New Delhi: The depreciation in rupee's value would add to credit pressures on Indian banks, especially public sector lenders, because their stress-absorption capacity is comparatively lower than their private-sector peers, global rating agency Fitch said Thursday.
"The sharp depreciation of the Indian rupee will add to credit pressures on Indian banks...Public sector banks remain under relatively greater pressure. This is because their (standalone) stress-absorption capacity is comparatively lower than their private-sector peers," it said in a statement.
The rating agency, however added that as most public- sector banks' International Depository Receipt (IDRs) factor in support from the sovereign, the outlook at that level remains stable - in line with that of the sovereign.
The Indian rupee has depreciated by over 27 percent against the dollar since April 30 (53.80).

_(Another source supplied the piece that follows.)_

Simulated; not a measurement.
{"formula": "NbCrGaC", "space_group": "P-6m2", "property": "plasma frequency and Fermi velocity", "method": {"name": "r²SCAN", "program": "The DFT code and BoltzTraP2 26.3.1", "known_error": "In our tests on 28 metals, its plasma frequencies missed the measured ones by 13% in the median and were mostly too high, most of all in the magnets Fe and FeSn, at 1.7 and 2.6 times the measured."}, "notes": ["BoltzTraP2 interpolated the bands from 528 irreducible k-points. The sums over the Fermi surface are at 300 K, without spin–orbit coupling. The plasma frequency is Drude's, unscreened. All electrons are taken to have one mean free path λ, which isn't calculated. Correlations that make electrons heavier are left out.", "These are the figures of the magnetic order that is given, and can change much with that order.", "The remaining notes are on the crystal's structure and ground state.", "r²SCAN puts the magnetic metals Cr, Fe and Co too low in energy beside many of their compounds, so one that has been made can seem unstable, most of all where that element is among its competing phases.", "r²SCAN can give a metal moments that are too large, or that the real one lacks, and can choose the wrong order."], "structure": {"cell": {"a": 3.033, "c": 13.179}, "sites": [["Nb", "2g", 0, 0, 0.3317], ["Cr", "2h", "1/3", "2/3", 0.1571], ["Ga", "1a", 0, 0, 0], ["Ga", "1d", "1/3", "2/3", 0.5], ["C", "2i", "2/3", "1/3", 0.2295]], "relaxed_in": "r²SCAN", "starting_structure": "a calculated one from the Open Quantum Materials Database"}, "values": {"plasma_frequency_eV": 2.95, "rms_fermi_velocity_1e5_m_per_s": 3.31, "resistivity_times_mean_free_path_1e-16_ohm_m2": 22.7, "lowest_plasma_frequency_eV": 0.39, "highest_plasma_frequency_eV": 3.6, "resistivity_times_mean_free_path_along_best_axis_1e-16_ohm_m2": 15.3, "resistivity_times_mean_free_path_along_worst_axis_1e-16_ohm_m2": 894}, "ground_state": {"method": "r²SCAN", "program": "dft", "energy_above_hull_meV_per_atom": 59, "magnetic_order": "antiferromagnetic"}, "notes_on_the_results": {"notes": ["The plasma frequency is 3.60 eV in the ab plane and 0.39 along c, with a root mean square of 2.95. On their own k-mesh, these sums have 0.40 states per eV and atom at the Fermi level.", "The resistivity times λ is 15.3 × 10⁻¹⁶ Ω m² in the ab plane and 894 along c, with a harmonic mean of 22.7."]}, "run_times": {"this_property": ["r²SCAN single point with band energies, 7 runs (16 atoms, 512 k-points, spin-polarised): from 38 s (bands at 54 k-points) to 2.5 min (bands at 528 k-points) on 16 vCPUs, summing to 10 min.", "BoltzTraP2, band interpolation and Boltzmann transport, 4 runs (16 atoms, 18 bands): from 4 s (54 irreducible k-points) to 11 s (528 irreducible k-points) on 4 vCPUs (AMD EPYC), summing to 30 s.", "Together these used 2.8 vCPU-hours."]}}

It closed at a record low of 68.80 yesterday.
The 27 percent depreciation of the rupee since April 30 is likely to pressurise the financial performance of the Indian corporations with unhedged foreign-currency borrowing.
Fitch said the sharp weakening of the rupee, if not swiftly reversed, will delay any chances of recovery in domestic demand.
A more prolonged deterioration in asset quality will also raise provisioning requirements and weigh on banks' earnings profiles, Fitch said, adding: "Its (Fitch's) original estimates of stressed assets in the system peaking in FY14 would need to be revised, and is now likely to peak only in FY15."
Most recent RBI data on stressed assets for the system was 10 percent of total loans.
Fitch expects that overall, heightened credit pressures would add to concerns about capital adequacy for certain parts of the system.